Problem description: According to the forum post on Wheel 2.0 and migration strategies, what will start the counter for the wait of a year or more before making the switch?

Given passage:
Speculative: Wheel 2.0 and migration strategies

That’s an exceedingly strong word.

I have stated my opinion, which is not encoded in any sort of systemic manner to (a) enforce what directions others put in effort and (b) affect the decision making process beyond the “Pradyun has a different opinion to everyone else”. To call my opinion here a policy is a stretch.

If you were commenting on a broader trend you’re noticing, then… I don’t see it? Nearly every packaging PEP I’ve seen in the last few years has been oriented around being incremental changes and being non-disruptive. It’s certainly not written anywhere that incremental changes will be avoided (pypa.io does say something about focusing on incremental changes intentionally). I’m well aware that communities end up with informal encoded behaviours (i.e. things a community does but hasn’t written down formally) but, even so, it’s not a no incremental changes informal policy either (see start of para).

The wheel format is by design locked out of those kinds of incremental improvements and there’s a churn for the ecosystem that comes with each backwards-incompatible change roll-out.

Right, and that’s in line with what I said: just compression algorithm changes isn’t a particularly strong argument and having some other functionality improvements along with is what makes it compelling to do a major version bump.

If you think better compression is sufficient on its own and good-enough to roll out as a backwards-incompatible change, you have a different opinion to me and that’s fine. I don’t operate a package index to care about bandwidth but I agree that reducing it is a good thing.

The exact list will vary for people with different opinions, and I don’t want to get into a discussion about that here (please feel welcome to start a separate new thread to talk about what goes into wheel 2.0).

Taking a step back, I’ve gotten the answers I was looking for from this discussion. :slight_smile:

The rollout/migration for a new wheel version that changes the compression is a tractable problem, with a long tail and an unknown shape of the adoption curve. We’d likely have to wait on the order of a year or more for making the switch and pip/installer implementing+releasing support is what will start that counter.

As @dholth noted, certain approaches may be available, depending on whether we add features to the wheel 2.0 that aren’t equivalently translatable to wheel 1.0. Those can be discussed in context once there’s a discussion of what changes go into wheel 2.0.

Thanks for the discussion here folks!

To be clear, this isn’t meant to shut down further discussion but I wanted to note that I have gotten everything I was looking for from this (selfishly, for future me).

Entries supplied:
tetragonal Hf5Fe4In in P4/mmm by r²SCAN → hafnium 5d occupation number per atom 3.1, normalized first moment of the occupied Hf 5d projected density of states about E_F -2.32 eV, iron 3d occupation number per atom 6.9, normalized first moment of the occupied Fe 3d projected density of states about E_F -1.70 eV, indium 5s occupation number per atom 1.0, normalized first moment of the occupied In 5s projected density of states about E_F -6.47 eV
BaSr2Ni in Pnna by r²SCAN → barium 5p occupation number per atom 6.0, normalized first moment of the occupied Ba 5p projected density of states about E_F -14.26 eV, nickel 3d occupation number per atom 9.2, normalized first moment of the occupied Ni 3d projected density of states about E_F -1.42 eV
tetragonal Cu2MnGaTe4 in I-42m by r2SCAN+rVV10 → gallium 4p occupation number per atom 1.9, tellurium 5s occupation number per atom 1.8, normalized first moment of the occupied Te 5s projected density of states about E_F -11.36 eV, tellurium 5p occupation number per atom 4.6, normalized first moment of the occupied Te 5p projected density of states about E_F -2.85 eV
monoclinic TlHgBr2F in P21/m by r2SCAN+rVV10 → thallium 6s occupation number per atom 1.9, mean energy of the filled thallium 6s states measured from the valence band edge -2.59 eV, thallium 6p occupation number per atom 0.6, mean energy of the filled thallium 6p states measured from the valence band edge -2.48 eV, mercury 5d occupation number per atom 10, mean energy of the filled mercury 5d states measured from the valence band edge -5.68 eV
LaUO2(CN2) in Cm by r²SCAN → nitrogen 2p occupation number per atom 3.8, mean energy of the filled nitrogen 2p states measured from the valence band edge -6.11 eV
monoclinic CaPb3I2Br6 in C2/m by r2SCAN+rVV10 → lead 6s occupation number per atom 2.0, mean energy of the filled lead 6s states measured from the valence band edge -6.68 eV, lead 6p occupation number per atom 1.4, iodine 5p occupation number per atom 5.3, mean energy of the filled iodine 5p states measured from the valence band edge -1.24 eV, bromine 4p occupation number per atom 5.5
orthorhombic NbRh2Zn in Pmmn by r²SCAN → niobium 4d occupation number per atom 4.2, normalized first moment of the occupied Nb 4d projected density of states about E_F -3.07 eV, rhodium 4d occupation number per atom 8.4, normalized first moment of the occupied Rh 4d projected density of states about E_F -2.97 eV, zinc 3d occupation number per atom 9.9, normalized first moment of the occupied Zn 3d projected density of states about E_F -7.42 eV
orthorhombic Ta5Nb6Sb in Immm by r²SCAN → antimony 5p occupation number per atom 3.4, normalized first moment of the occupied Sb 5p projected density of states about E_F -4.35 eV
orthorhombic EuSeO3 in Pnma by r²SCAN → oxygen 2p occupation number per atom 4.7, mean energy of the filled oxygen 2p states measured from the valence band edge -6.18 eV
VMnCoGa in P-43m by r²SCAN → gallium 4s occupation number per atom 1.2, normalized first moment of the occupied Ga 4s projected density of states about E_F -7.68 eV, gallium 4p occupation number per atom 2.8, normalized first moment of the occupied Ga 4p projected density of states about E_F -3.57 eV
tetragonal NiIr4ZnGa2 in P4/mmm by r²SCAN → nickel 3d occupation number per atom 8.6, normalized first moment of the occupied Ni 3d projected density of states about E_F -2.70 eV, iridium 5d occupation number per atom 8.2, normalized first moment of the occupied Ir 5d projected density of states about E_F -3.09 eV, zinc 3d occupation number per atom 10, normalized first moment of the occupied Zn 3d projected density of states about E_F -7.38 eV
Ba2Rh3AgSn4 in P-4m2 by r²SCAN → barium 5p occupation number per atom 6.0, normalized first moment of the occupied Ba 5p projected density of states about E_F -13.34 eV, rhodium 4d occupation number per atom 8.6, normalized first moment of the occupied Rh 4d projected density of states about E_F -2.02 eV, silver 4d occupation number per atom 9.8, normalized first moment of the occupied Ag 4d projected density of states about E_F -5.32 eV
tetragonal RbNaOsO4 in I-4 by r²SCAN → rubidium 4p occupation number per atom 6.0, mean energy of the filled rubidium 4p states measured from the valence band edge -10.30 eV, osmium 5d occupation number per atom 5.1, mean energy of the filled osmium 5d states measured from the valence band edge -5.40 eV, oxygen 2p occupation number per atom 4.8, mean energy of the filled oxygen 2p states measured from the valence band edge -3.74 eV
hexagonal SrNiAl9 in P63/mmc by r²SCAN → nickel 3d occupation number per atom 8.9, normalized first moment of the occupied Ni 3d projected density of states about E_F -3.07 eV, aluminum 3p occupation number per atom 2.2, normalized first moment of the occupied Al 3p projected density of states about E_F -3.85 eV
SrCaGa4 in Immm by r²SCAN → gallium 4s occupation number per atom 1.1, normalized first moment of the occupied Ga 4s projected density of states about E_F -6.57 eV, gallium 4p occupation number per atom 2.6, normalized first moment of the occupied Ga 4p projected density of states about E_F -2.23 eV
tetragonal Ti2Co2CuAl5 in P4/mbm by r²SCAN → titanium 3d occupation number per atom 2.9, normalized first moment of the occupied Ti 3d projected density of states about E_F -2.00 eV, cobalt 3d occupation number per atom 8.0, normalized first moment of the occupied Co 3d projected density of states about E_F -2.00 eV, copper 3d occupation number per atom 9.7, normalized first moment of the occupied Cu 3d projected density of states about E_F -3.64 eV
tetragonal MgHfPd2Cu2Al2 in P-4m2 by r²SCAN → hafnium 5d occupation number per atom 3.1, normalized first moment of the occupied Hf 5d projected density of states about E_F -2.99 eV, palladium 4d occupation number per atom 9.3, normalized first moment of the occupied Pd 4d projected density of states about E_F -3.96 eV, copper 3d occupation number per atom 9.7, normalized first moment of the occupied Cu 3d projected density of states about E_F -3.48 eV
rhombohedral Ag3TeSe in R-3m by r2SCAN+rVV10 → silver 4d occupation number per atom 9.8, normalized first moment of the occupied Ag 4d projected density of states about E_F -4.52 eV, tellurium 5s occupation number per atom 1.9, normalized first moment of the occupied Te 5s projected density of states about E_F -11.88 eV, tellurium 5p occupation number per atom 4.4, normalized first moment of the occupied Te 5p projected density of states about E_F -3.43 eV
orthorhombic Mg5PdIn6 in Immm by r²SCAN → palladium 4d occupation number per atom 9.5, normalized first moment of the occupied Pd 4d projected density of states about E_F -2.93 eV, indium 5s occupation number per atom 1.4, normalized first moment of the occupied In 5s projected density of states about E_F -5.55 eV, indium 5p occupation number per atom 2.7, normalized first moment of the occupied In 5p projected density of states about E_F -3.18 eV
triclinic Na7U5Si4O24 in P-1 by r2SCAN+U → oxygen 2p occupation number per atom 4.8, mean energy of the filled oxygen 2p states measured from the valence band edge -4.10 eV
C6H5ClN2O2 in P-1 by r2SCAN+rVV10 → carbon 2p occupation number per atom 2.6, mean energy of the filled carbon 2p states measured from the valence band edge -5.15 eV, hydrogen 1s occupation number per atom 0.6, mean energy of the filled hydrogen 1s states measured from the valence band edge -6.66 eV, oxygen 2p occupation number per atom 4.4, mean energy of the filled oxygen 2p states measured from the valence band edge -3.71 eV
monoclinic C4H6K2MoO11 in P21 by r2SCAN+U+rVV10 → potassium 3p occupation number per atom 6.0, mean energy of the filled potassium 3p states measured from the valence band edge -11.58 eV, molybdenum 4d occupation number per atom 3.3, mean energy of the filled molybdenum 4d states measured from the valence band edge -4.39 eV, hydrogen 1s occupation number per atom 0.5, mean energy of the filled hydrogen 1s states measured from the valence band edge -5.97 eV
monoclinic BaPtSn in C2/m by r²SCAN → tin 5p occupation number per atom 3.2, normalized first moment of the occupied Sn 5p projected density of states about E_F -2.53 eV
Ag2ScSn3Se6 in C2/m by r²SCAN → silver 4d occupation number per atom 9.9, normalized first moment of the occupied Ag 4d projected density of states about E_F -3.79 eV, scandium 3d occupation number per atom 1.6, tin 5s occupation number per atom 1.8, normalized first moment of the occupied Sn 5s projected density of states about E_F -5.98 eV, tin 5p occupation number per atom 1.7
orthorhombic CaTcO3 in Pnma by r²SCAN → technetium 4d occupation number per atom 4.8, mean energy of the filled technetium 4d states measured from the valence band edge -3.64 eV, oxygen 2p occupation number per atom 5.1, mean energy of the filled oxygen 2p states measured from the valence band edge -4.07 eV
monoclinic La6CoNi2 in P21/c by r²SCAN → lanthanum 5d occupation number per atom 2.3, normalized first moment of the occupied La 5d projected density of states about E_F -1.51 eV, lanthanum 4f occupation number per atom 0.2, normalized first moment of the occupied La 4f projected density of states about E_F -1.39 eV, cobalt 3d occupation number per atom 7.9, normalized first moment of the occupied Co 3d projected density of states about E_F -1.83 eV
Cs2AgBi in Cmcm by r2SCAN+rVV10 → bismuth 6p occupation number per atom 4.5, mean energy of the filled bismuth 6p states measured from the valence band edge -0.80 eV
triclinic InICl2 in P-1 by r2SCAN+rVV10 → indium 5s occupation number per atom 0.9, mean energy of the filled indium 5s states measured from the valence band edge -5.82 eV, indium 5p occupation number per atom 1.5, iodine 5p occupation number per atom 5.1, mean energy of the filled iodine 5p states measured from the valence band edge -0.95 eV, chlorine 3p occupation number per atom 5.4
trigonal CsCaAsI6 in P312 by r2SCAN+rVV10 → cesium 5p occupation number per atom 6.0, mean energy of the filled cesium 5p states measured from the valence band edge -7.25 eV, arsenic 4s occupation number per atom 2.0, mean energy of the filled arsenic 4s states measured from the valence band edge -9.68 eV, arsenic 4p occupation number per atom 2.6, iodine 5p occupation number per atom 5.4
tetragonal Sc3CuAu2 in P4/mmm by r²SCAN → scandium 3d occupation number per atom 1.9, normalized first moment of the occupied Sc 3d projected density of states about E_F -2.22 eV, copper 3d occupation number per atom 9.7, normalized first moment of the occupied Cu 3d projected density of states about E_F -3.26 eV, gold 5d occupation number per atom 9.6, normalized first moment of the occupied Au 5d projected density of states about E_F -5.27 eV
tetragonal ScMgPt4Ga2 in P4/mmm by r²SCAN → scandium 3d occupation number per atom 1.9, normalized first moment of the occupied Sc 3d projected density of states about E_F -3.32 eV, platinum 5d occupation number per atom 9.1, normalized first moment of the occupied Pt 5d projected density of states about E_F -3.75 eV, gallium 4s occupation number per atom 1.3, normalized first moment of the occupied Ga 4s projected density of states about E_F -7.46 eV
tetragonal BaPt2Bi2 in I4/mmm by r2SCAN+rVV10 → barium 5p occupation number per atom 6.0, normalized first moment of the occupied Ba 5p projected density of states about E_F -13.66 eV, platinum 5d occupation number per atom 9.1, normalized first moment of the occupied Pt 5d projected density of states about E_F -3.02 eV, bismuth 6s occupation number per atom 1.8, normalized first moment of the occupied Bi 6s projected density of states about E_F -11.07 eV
==
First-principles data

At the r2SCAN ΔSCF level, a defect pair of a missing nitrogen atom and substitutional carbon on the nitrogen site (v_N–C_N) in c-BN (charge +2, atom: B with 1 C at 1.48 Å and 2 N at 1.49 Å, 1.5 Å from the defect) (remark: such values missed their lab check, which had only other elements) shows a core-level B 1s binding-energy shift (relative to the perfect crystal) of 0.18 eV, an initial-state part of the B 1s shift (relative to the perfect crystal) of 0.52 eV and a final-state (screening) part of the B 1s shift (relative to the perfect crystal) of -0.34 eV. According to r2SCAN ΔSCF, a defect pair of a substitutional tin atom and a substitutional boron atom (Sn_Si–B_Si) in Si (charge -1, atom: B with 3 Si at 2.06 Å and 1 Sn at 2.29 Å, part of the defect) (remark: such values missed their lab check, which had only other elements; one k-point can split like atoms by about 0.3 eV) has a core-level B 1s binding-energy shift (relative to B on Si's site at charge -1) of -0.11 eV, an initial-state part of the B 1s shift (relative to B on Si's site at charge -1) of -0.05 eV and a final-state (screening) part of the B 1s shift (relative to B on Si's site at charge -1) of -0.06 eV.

The answer: Pip/installer implementing and releasing support.